Thursday, February 3, 2011

Multiplayer Complexity and Staleness (Also, An Assassin's Creed Brotherhood Rant)

Bioshock Multiplayer had the opportunity to be amazing, but it was trite and boring
Recently, I’ve been playing a lot of Street Fighter 4 and Dead Rising 2, especially their multiplayer. This is mainly because before this I had a FPS stint, and now I’ve decided that I’m really sick of when “multiplayer” means, “those same 4-5 gametypes that have been around since Doom”. I honestly am getting quite tired of Deathmatch, Capture the Flag, and King of the Hill, and I’m starting to reach out to games that don’t have those. Street Fighter may be a fighting game, but it’s deviation from the usual. Dead Rising 2’s multiplayer I was hesitant on at first, but it’s uniqueness has drawn me in.

Dead Rising 2’s multiplayer comes in the form of a fictional Pay-Per-View-esqe program called “Terror is Reality” in which contestants fight in a variety of games that range from awesomely gorey to downright ridiculous. There is no Deathmatch or Capture the Flag here. Many of the gametypes involve, unsurprisingly, killing zombies, but the various twists on it keep me interested. One gametype, Slicycles (did I mention this game is quite punny?) involves driving your motorcycle pimped-out with chainsaws through zombie hordes, and it requires proper risk-reward factoring, as you must determine which path will bring you the most kills. My favorite game type is Stand-Up Zomedy, in which you must deck out zombies with a combination of silly hats, tutus, and impaled stick ponies to get max combos, while also ruining the other player’s silly outfits by combo-breaking with your own items.

However, these game modes are also generally minigames, and once you figure them out, it becomes more or less a match of speed. I’ve come to realize while playing DR2 that the reason that the usuals stay in multiplayer is that there is inherent complexity that comes with those game types. Dead Rising, while original, is too simple for it’s own good. One win and you’ve probably figured out the secrets of the game type. I need some sort of new multiplayer gametype that is enough of a deviation that it feels original, but not enough to lose complexity.

Enter Assassin’s Creed Brotherhood.

The core of AC: Brohood’s multiplayer is Wanted (Free-For-All). However, the team at Ubisoft has crafted these modes into something that probably has topped my top list of Multiplayer Games. For the uninitiated, in Wanted, every player has two factors of the match to deal with. They get a target player, and that player is the only person they are allowed to kill. That’s it.
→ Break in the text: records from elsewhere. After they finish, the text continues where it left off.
Calculated properties

Task: estimate the MACE-MPA-0 (machine-learned potential) result for the neutral Sb vacancy (V_Sb) (4-fold site) in tetragonal CuAgBaSb2 (#129) (30-atom cell, from the pure elements).
Answer: E_form 0.8 eV

Q: What does r2SCAN give for the (010) surface of Sc2Fe2CSn2 (C2/m) (6.7 Å film)?
A: The density of electronic states g(E) within roughly 0.2 eV on either side of the Fermi level is 0.541 states/eV per atom, the spin polarization near the Fermi level is -20.69 % and the highest spin magnetic moment among all atomic sites is 2.542 μB.

Q: What does LAK give for monoclinic Rb2TeBr2Cl2I2 (#12) (remark: doubtful: it includes the strain energy of another functional's geometry)?
A: The formation energy referenced to the I4/m phases of Rb2TeBr4I2 and Rb2TeCl4I2 is -0.065 meV/atom.

Q: What does r2SCAN give for a tetragonal NiCaCN(100) slab (#129) (6.8 Å film)?
A: The surface energy per unit area is 1.5 J m-2.

Task: estimate the PBEsol result for Pd-site Pt (Pt_Pd) in delafossite CoPdO2 (14.3% Pt).
Answer: density of electronic states g(E) within roughly 0.4 eV on either side of the Fermi level 0.308 states/eV per atom

Task: estimate the r2SCAN result for monoclinic AgCuCs4As2 (#12).
Answer: ΔEf -0.5 eV per atom

Task: estimate the PBEsol result for a tetragonal In2Ti5Sb(100) slab (#139) (4.1 Å film).
Answer: surface energy per unit area 1.5 J m-2

Q: What does HSE06 give for Tl-site Mg (Mg_Tl) (site 1 of 2) in orthorhombic Tl3FrI4 (#65) (1 in 12) (remark: doubtful: this method may have relaxed the cell to another structure than the given one)?
A: The theoretical largest energy gap near the Fermi level is 3.159 eV.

At the same time, they are being chased by anywhere from 1 to 4 people, and they must hide in the level’s NPCs (who are copies of the game’s players). Also, kills are not measured by themselves, instead they bring in point values, with each vanilla kill netting 100 points plus stealth bonuses, variety bonuses, and the like. Thus, the focus of gameplay is not the parkour that the series is famous for, or some sort of gung ho maneuver. Instead, the key is stealth. By being stealthy, the people you are chasing won’t know you are coming (plus, sweet sweet stealth bonuses), and people chasing you won’t pick you out of a crowd so easily. Running should only be used when your pursuer has gotten too close to you.

This guy has faked out his target with an NPC, and is about to own
With these factors, Assassin’s Creed Brotherhood creates a tense cat-and-mouse stealth game, and entices me with the prospect of learning whole new tactics for a whole new game. Those tactics that are useful in every FPS are pointless in Brotherhood. Camping is pointless, as you aren’t pursuing your target while your pursuers get closer. Sniping with the gun nets minimal points, and the gun in general is pretty much only good to clear out morons running in plain sight on the roof. You need to develop new tactics, like the Morph Crowd, or proper use of a Decoy, or, my personal favorite, picking out a person from a crowd of NPCs through slight giveaways. It requires stealth, it requires skill, it requires new tactics, it requires focus, it requires intellect, and if more games had such requirements, I’d have much less of a social life.